Exercise: Each line below should be set down again unchanged.

Raw data:
>>>>>
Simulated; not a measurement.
{"formula": "Na3Sb", "space_group": "P6_3/mmc", "property": "an insulator's quasiparticle gap, as photoemission measures it", "method": {"name": "a repeat of G₀W₀, starting from the crystal as relaxed in r²SCAN+rVV10", "program": "VASP 6.6.1", "settings": {"start": "r²SCAN"}, "as_run": ["G₀W₀ was repeated only on a coarser k-mesh and with the smaller bases, with no estimate of the repeat's own error. The corrections for finer meshes and for the largest basis are our DFT code's in both results, and are unchecked."], "by_quantity": ["band gap, least direct gap: G₀W₀ from r²SCAN"], "the_first_calculation_in_general": "One step of many-body perturbation theory corrects a starting functional's band edges for screened exchange and correlation. Excitons, phonons and spin–orbit coupling, which usually lower absorption edges, are left out. Started from r²SCAN it averaged 0.1 eV above 24 simple solids' measured gaps, and started from HSE06 0.3, scattering by 0.2. From r²SCAN, shallow filled d levels left gaps too narrow, by 1.4 eV in CuCl and 0.5 in ZnO, probably partly because our basis is incomplete. Our DFT code calculates the quasiparticle levels. Our own scripts extrapolate them in plane waves and k-points, interpolate the corrections onto the crystal's denser bands, and for heavy atoms may estimate spin–orbit coupling from its effect in r²SCAN."}, "notes": ["VASP repeated G₀W₀ from r²SCAN on the ground state's structure, with its own PAW files, on 4 k-points. VASP also repeated the runs that extrapolate the basis, up to a cutoff of 165 eV in the screening, on a coarse mesh. The corrections for finer meshes and higher cutoffs are our DFT code's."], "caution": "Some of these results are doubtful; see the notes after them.", "structure": {"cell": {"a": 5.305, "c": 9.436}, "sites": [["Na", "2b", 0, 0, 0.25], ["Na", "4f", "1/3", "2/3", 0.5832], ["Sb", "2c", "1/3", "2/3", 0.25]], "relaxed_in": "r²SCAN+rVV10", "starting_structure": "a measured one from the Crystallography Open Database"}, "values": {"band_gap_by_G₀W₀_from_r²SCAN_in_eV": 1.56, "least_direct_gap_by_G₀W₀_from_r²SCAN_in_eV": 1.56, "excess_of_the_least_direct_gap_over_the_band_gap_by_G₀W₀_from_r²SCAN_in_eV": 0}, "notes_on_the_results": {"notes": ["Band gap by G₀W₀: 1.56 eV with VASP's runs in place of those of our DFT code, against 1.49 from our DFT code alone.", "G₀W₀ was repeated only on a coarser k-mesh and with the smaller bases, with no estimate of the repeat's own error. The corrections for finer meshes and for the largest basis are our DFT code's in both results, and are unchecked."]}, "run_times": {"this_calculation": ["VASP, G₀W₀@r²SCAN quasiparticle energies with their ground state, 3 runs (8 atoms, 4 k-points): from 4.3 min (576 bands, 100 eV screening cutoff) to 6.0 min (1,152 bands, 165 eV screening cutoff) on 16 vCPUs, summing to 15 min."]}}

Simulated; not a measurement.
{"formula": "VNi3Pt", "space_group": "Cm", "property": "orbital make-up of the electronic states", "method": {"name": "r²SCAN, with Löwdin's projections of the states", "program": "our DFT code", "known_error": "In our tests on 61 crystals, our DFT code and VASP agreed within 0.05 eV on a centre and 1 point on a share nine times in ten, but another choice of orbitals often changes a share by 10 to 60% of itself, and typically moves a centre by 0.1 eV, or by 0.3 for an early metal's d and 0.7 for a metal's p."}, "notes": ["Our DFT code projects the states on free atoms' orbitals, made orthogonal by Löwdin's method, and our own script averages over energy, so counts and shares are approximate.", "A shell's centre is the mean energy of the middle 80% of its filled states, over all its element's atoms, and its marks are the means around their 10% and 90% points. Its count includes its share of the bonds, so a formally empty shell has one too.", "Energies are from the Fermi level, and states are counted down to −12 eV, or −17 for V 3d. A shell may have gaps between its marks, so its centre is a mean and needn't be a level. Weight in a distant band can pull a mark far out, and the centre too.", "Densities of states are of both spins, and are converged to about 5%, except beside narrow peaks and in dips. Those at the Fermi level are averaged over about 0.1 eV, so beside a steep edge they take in its tail.", "The rest of the states lies in shells that aren't named, such as most elements' outer s, or in no orbital, as between the atoms. Most metals' empty p shells aren't projected on, so their neighbours' counts and shares take in part of that weight.", "These states are calculated without spin–orbit coupling, which would split Pt 5d."], "caution": "The crystal's structure or ground state is in some doubt; see the notes after the results.", "structure": {"cell": {"a": 8.119, "b": 3.577, "c": 5.777, "beta": 134.85}, "sites": [["V", "2a", 0, 0, 0], ["Ni", "2a", 0.2059, 0, 0.6101], ["Ni", "2a", 0.3967, 0, 0.1862], ["Ni", "2a", 0.6139, 0, 0.8067], ["Pt", "2a", 0.8027, 0, 0.4027]], "relaxed_in": "r²SCAN", "starting_structure": "a calculated one from the Alexandria database"}, "values": {"filled_shells": {"V 3d": {"electrons_per_atom": 3.9, "centre_eV": -2.38, "lower_mark_eV": -5.3, "upper_mark_eV": -0.3}, "Ni 3d": {"electrons_per_atom": 8.8, "centre_eV": -2.04, "lower_mark_eV": -4.1, "upper_mark_eV": -0.6}, "Pt 5d": {"electrons_per_atom": 8.9, "centre_eV": -4.32, "lower_mark_eV": -5.8, "upper_mark_eV": -1.3}}, "states_at_the_fermi_level_per_eV_per_atom": 1.07, "mean_states_per_eV_per_atom_in_ranges_from_the_fermi_level": {"−1.5 to 0 eV": 1.61, "−0.3 to 0 eV": 1.18, "0 to 0.3 eV": 1.02, "0 to 1.5 eV": 0.98}, "shares_at_the_fermi_level_percent": {"Ni 3d": 62, "V 3d": 20, "Pt 5d": 9, "the rest": 9}, "states_at_the_fermi_level_per_eV_per_atom_of_its_element": {"V 3d": 1.05, "Ni 3d": 1.11, "Pt 5d": 0.48}}, "ground_state": {"method": "r²SCAN", "program": "our DFT code", "energy_above_hull_meV_per_atom": 51, "magnetic_order": "ferrimagnetic"}, "notes_on_the_results": {"notes": ["Within 1.5 eV of the Fermi level the density of states, per eV and atom and averaged over about 0.1 eV, is highest (2.50) at the lower end of that range. Within 1.5 eV of the Fermi level it is lowest (0.34) at +0.65 eV.", "The remaining notes are on the crystal's structure and ground state.", "DFT often gives a metal weak moments that the real one lacks, so this one's may not be real."]}, "run_times": {"this_property": ["Our DFT code, r²SCAN single point with density of states (5 atoms, 12×12×12 k-mesh, 22×22×22 k-mesh for the density of states, spin-polarised): 2.6 min on 16 vCPUs (AMD EPYC)."]}}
<<<<<
Answer section:
Simulated; not a measurement.
{"formula": "Na3Sb", "space_group": "P6_3/mmc", "property": "an insulator's quasiparticle gap, as photoemission measures it", "method": {"name": "a repeat of G₀W₀, starting from the crystal as relaxed in r²SCAN+rVV10", "program": "VASP 6.6.1", "settings": {"start": "r²SCAN"}, "as_run": ["G₀W₀ was repeated only on a coarser k-mesh and with the smaller bases, with no estimate of the repeat's own error. The corrections for finer meshes and for the largest basis are our DFT code's in both results, and are unchecked."], "by_quantity": ["band gap, least direct gap: G₀W₀ from r²SCAN"], "the_first_calculation_in_general": "One step of many-body perturbation theory corrects a starting functional's band edges for screened exchange and correlation. Excitons, phonons and spin–orbit coupling, which usually lower absorption edges, are left out. Started from r²SCAN it averaged 0.1 eV above 24 simple solids' measured gaps, and started from HSE06 0.3, scattering by 0.2. From r²SCAN, shallow filled d levels left gaps too narrow, by 1.4 eV in CuCl and 0.5 in ZnO, probably partly because our basis is incomplete. Our DFT code calculates the quasiparticle levels. Our own scripts extrapolate them in plane waves and k-points, interpolate the corrections onto the crystal's denser bands, and for heavy atoms may estimate spin–orbit coupling from its effect in r²SCAN."}, "notes": ["VASP repeated G₀W₀ from r²SCAN on the ground state's structure, with its own PAW files, on 4 k-points. VASP also repeated the runs that extrapolate the basis, up to a cutoff of 165 eV in the screening, on a coarse mesh. The corrections for finer meshes and higher cutoffs are our DFT code's."], "caution": "Some of these results are doubtful; see the notes after them.", "structure": {"cell": {"a": 5.305, "c": 9.436}, "sites": [["Na", "2b", 0, 0, 0.25], ["Na", "4f", "1/3", "2/3", 0.5832], ["Sb", "2c", "1/3", "2/3", 0.25]], "relaxed_in": "r²SCAN+rVV10", "starting_structure": "a measured one from the Crystallography Open Database"}, "values": {"band_gap_by_G₀W₀_from_r²SCAN_in_eV": 1.56, "least_direct_gap_by_G₀W₀_from_r²SCAN_in_eV": 1.56, "excess_of_the_least_direct_gap_over_the_band_gap_by_G₀W₀_from_r²SCAN_in_eV": 0}, "notes_on_the_results": {"notes": ["Band gap by G₀W₀: 1.56 eV with VASP's runs in place of those of our DFT code, against 1.49 from our DFT code alone.", "G₀W₀ was repeated only on a coarser k-mesh and with the smaller bases, with no estimate of the repeat's own error. The corrections for finer meshes and for the largest basis are our DFT code's in both results, and are unchecked."]}, "run_times": {"this_calculation": ["VASP, G₀W₀@r²SCAN quasiparticle energies with their ground state, 3 runs (8 atoms, 4 k-points): from 4.3 min (576 bands, 100 eV screening cutoff) to 6.0 min (1,152 bands, 165 eV screening cutoff) on 16 vCPUs, summing to 15 min."]}}

Simulated; not a measurement.
{"formula": "VNi3Pt", "space_group": "Cm", "property": "orbital make-up of the electronic states", "method": {"name": "r²SCAN, with Löwdin's projections of the states", "program": "our DFT code", "known_error": "In our tests on 61 crystals, our DFT code and VASP agreed within 0.05 eV on a centre and 1 point on a share nine times in ten, but another choice of orbitals often changes a share by 10 to 60% of itself, and typically moves a centre by 0.1 eV, or by 0.3 for an early metal's d and 0.7 for a metal's p."}, "notes": ["Our DFT code projects the states on free atoms' orbitals, made orthogonal by Löwdin's method, and our own script averages over energy, so counts and shares are approximate.", "A shell's centre is the mean energy of the middle 80% of its filled states, over all its element's atoms, and its marks are the means around their 10% and 90% points. Its count includes its share of the bonds, so a formally empty shell has one too.", "Energies are from the Fermi level, and states are counted down to −12 eV, or −17 for V 3d. A shell may have gaps between its marks, so its centre is a mean and needn't be a level. Weight in a distant band can pull a mark far out, and the centre too.", "Densities of states are of both spins, and are converged to about 5%, except beside narrow peaks and in dips. Those at the Fermi level are averaged over about 0.1 eV, so beside a steep edge they take in its tail.", "The rest of the states lies in shells that aren't named, such as most elements' outer s, or in no orbital, as between the atoms. Most metals' empty p shells aren't projected on, so their neighbours' counts and shares take in part of that weight.", "These states are calculated without spin–orbit coupling, which would split Pt 5d."], "caution": "The crystal's structure or ground state is in some doubt; see the notes after the results.", "structure": {"cell": {"a": 8.119, "b": 3.577, "c": 5.777, "beta": 134.85}, "sites": [["V", "2a", 0, 0, 0], ["Ni", "2a", 0.2059, 0, 0.6101], ["Ni", "2a", 0.3967, 0, 0.1862], ["Ni", "2a", 0.6139, 0, 0.8067], ["Pt", "2a", 0.8027, 0, 0.4027]], "relaxed_in": "r²SCAN", "starting_structure": "a calculated one from the Alexandria database"}, "values": {"filled_shells": {"V 3d": {"electrons_per_atom": 3.9, "centre_eV": -2.38, "lower_mark_eV": -5.3, "upper_mark_eV": -0.3}, "Ni 3d": {"electrons_per_atom": 8.8, "centre_eV": -2.04, "lower_mark_eV": -4.1, "upper_mark_eV": -0.6}, "Pt 5d": {"electrons_per_atom": 8.9, "centre_eV": -4.32, "lower_mark_eV": -5.8, "upper_mark_eV": -1.3}}, "states_at_the_fermi_level_per_eV_per_atom": 1.07, "mean_states_per_eV_per_atom_in_ranges_from_the_fermi_level": {"−1.5 to 0 eV": 1.61, "−0.3 to 0 eV": 1.18, "0 to 0.3 eV": 1.02, "0 to 1.5 eV": 0.98}, "shares_at_the_fermi_level_percent": {"Ni 3d": 62, "V 3d": 20, "Pt 5d": 9, "the rest": 9}, "states_at_the_fermi_level_per_eV_per_atom_of_its_element": {"V 3d": 1.05, "Ni 3d": 1.11, "Pt 5d": 0.48}}, "ground_state": {"method": "r²SCAN", "program": "our DFT code", "energy_above_hull_meV_per_atom": 51, "magnetic_order": "ferrimagnetic"}, "notes_on_the_results": {"notes": ["Within 1.5 eV of the Fermi level the density of states, per eV and atom and averaged over about 0.1 eV, is highest (2.50) at the lower end of that range. Within 1.5 eV of the Fermi level it is lowest (0.34) at +0.65 eV.", "The remaining notes are on the crystal's structure and ground state.", "DFT often gives a metal weak moments that the real one lacks, so this one's may not be real."]}, "run_times": {"this_property": ["Our DFT code, r²SCAN single point with density of states (5 atoms, 12×12×12 k-mesh, 22×22×22 k-mesh for the density of states, spin-polarised): 2.6 min on 16 vCPUs (AMD EPYC)."]}}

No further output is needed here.